In the process of many real networks’ growth, each new node joins a few existing nodes, the number of which is unknown in advance. However, classical network growth models assume that the number of nodes to which each newborn node links is constant. In this regard, the main research question of this paper is as follows: how do structural properties of networks generated in accordance with growth models with random number of attached links, change (in comparison with networks with a constant number of attached links)? In this paper, we restrict our analysis to the two growth network models: the Barabási–Albert (BA) model and the triadic closure (TC) model. However, both in the BA and in the TC models the number of links attached to each new node of the network is constant on every iteration, which is not quite realistic.

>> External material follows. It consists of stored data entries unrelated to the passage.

Calculated properties

With r²SCAN, we obtain for the (110) surface of Ca2BiAs (P4/mmm) (12.5 Å film) a mean distance to the nearest neighbour of 3.124 Å, a distance between the film's outermost nuclei of 10.58 Å and a shortest distance between two atoms of 3.035 Å.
First-principles data

compound & theory & remark & standard deviation over sites beside voids of the effective correlation energy U [eV] \\
\hline
molecule of O2 occupying an interstice of an amorphous InGaZnO4 network quenched at 270 kelvin per picosecond & DFT-r2SCAN & a learned potential made the glass; not checked against measurements, and a related check on crystals missed & 0.35 \\
interstitial O2 molecule in amorphous In-Ga-Zn oxide (In:Ga:Zn = 2:3:1) & DD-PBE0 & a learned potential made the glass; not checked against measurements, and a related check on crystals missed & 0.39 \\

NdCo2GaSn (space group #129)
functional: PBE
formation energy per atom: -0.3 eV atom⁻¹

YScInN3 (space group P3m1)
functional: PBE
B_0: 170 GPa

Cd4Se2STe (space group Pmm2), +3% uniaxial strain along [100]
functional: r2SCAN
distance from selenium to the furthest atom in its first coordination sphere: 2.679 Å
mean ε_trans: -1.105 %

ordered Sn0.75Ge0.25S2 (space group #10)
functional: rev-vdW-DF2
hole effective mass (harmonic mean over directions): 0.892 mₑ

Hf3Sn3N8 (space group #166), -1% (11-20) biaxial strain
functional: PBEsol
(11-20) out-of-plane strain: 0.700 %

B1 YN
functional: SevenNet-l3i5 (machine-learned potential)
B_0: 155 GPa

WOS (space group #65)
functional: vdW-DF-C09
formation energy per atom: -1.3 eV atom⁻¹

Bi2FeAlO6 (space group #12), at p = 4 GPa
functional: PBE+U
remark: doubtful: the result may owe much to the strain of another method's geometry
DOS near E_F (about ±0.2 eV): 0.036 states/eV per atom
spin polarisation of the electronic states near the Fermi level: 34.21 %
largest local spin magnetic moment μ_spin: 4.211 μ_B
## CoCuAl5 (R3m), (11-20) surface, 4.2 Å film
optPBE-vdW results
remark: doubtful
net magnetic moment μ: 0.1 Bohr magnetons per atom

## InCdSbS (No. 160)
MACE-MPA-0+D3(BJ) (machine-learned potential) results
C44: 12.69 GPa
Poisson's ratio from the Hill-averaged bulk and shear moduli: 0.366
vL (polycrystal): 3.541 km/s
transverse acoustic velocity vT in polycrystalline form: 1.626 km/s
Debye temperature (elastic): 175.6 K

## InCuAuHf (110) (No. 216), 9.2 Å film
optB88-vdW results
remark: doubtful: it includes the strain energy of another functional's geometry
E_surf: 1.3 J/m^2

## TaAu5 (Amm2)
HSEsol results
average DOS within approximately ±0.2 eV of the Fermi level: 0.360 states/eV per atom

## InZnMg3 (110) (No. 12), 8.1 Å film
DFT-LDA results
remark: doubtful
average DOS within approximately ±0.2 eV of the Fermi level: 0.353 states/eV per atom

## ordered AgAl0.5Ga0.5S2 (No. 82)
r²SCAN results
mh* (harmonic average over directions): 0.758 m₀
shear modulus (VRH average): 20.56 GPa
VRH-averaged elastic modulus E: 56.19 GPa
energy of mixing ΔE_mix (reference states: AgGaS2 and AgAlS2, both in space group I-42d): 1.334 meV atom⁻¹
vL (polycrystal): 4.766 km/s

## SnAg2La5 (No. 140), substitutional lutetium on the lanthanum site (12-fold site), 1 in 20
HSE results
energy of substitution: 0.1 eV

## BaZn2Al5 (Immm), (010) surface, 11.0 Å film
GGA-PBEsol results
remark: doubtful
average DOS within approximately ±0.2 eV of the Fermi level: 0.374 states/eV per atom

## AlGaInSb3 (110) (No. 38), 8.2 Å film
HSE results
remark: doubtful: the cells may differ in a second way, such as a distortion that only some of them made, so their differences needn't come from the stated change
average DOS within approximately ±0.2 eV of the Fermi level: 0.231 states/eV per atom

## ScPt2Zn (P63/mmc), (11-20) surface, 10.6 Å film
HSE results
calculated band gap: 0.0 eV

## SnPt2La5 (No. 69), neutral lanthanum-on-platinum antisite defect (site 1 of 2), 32-atom cell
HSE results
average DOS within approximately ±0.4 eV of the Fermi level: 0.796 states/eV per atom

## ZrIrSb (P-42m)
vdW-DF3-opt2 results
atomic volume: 22 Å^3/atom

## RuMgO4 (No. 13)
MACE-MPA-0 (machine-learned potential) results
atomic volume: 11 Å^3/atom

## wolframite-type gallium orthotantalate (No. 13), substitutional selenium on the gallium site, 1 in 4
DFT-LDA results
net μ_spin per cell: 0.999 Bohr magnetons

## TeAs2 (P-3m1)
r2SCAN+D3(BJ) results
cell length a: 3.912 Å
cell parameter along the c axis: 16.81 Å

## Sc5Bi4Te (I4/m), (100) surface, 9.3 Å film
HISS results
remark: doubtful: it includes the strain energy of another functional's geometry
E_surf: 0.7 J/m^2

In this paper we extend both the BA and the TC models by allowing the number of newly added links to be random, under some mild assumptions on its distribution law. We examine the geometric properties of networks generated by the proposed models analytically and empirically to show that their properties differ from those of the classical BA and TC models. In particular, while the degree distributions of the generated networks follow the power law, their exponents vary depending on the thickness of the tail of the distribution that generates the number of attached links, and may differ significantly from the value of the corresponding exponent γ=−3 for the networks generated by the classical BA and TC model. The ‘random’ versions of models have a useful feature: they are capable of creating new nodes with a high degree at any iteration. This greatly distinguishes them from classical models, in which the nodes that appeared in the early iterations gain a significant advantage. The property of the proposed model, associated with the possibility of late arrivals to receive a random number of neighbors (which can be arbitrarily large), seems to be capable to simulate the temporal behavior of real networks in a more realistic way.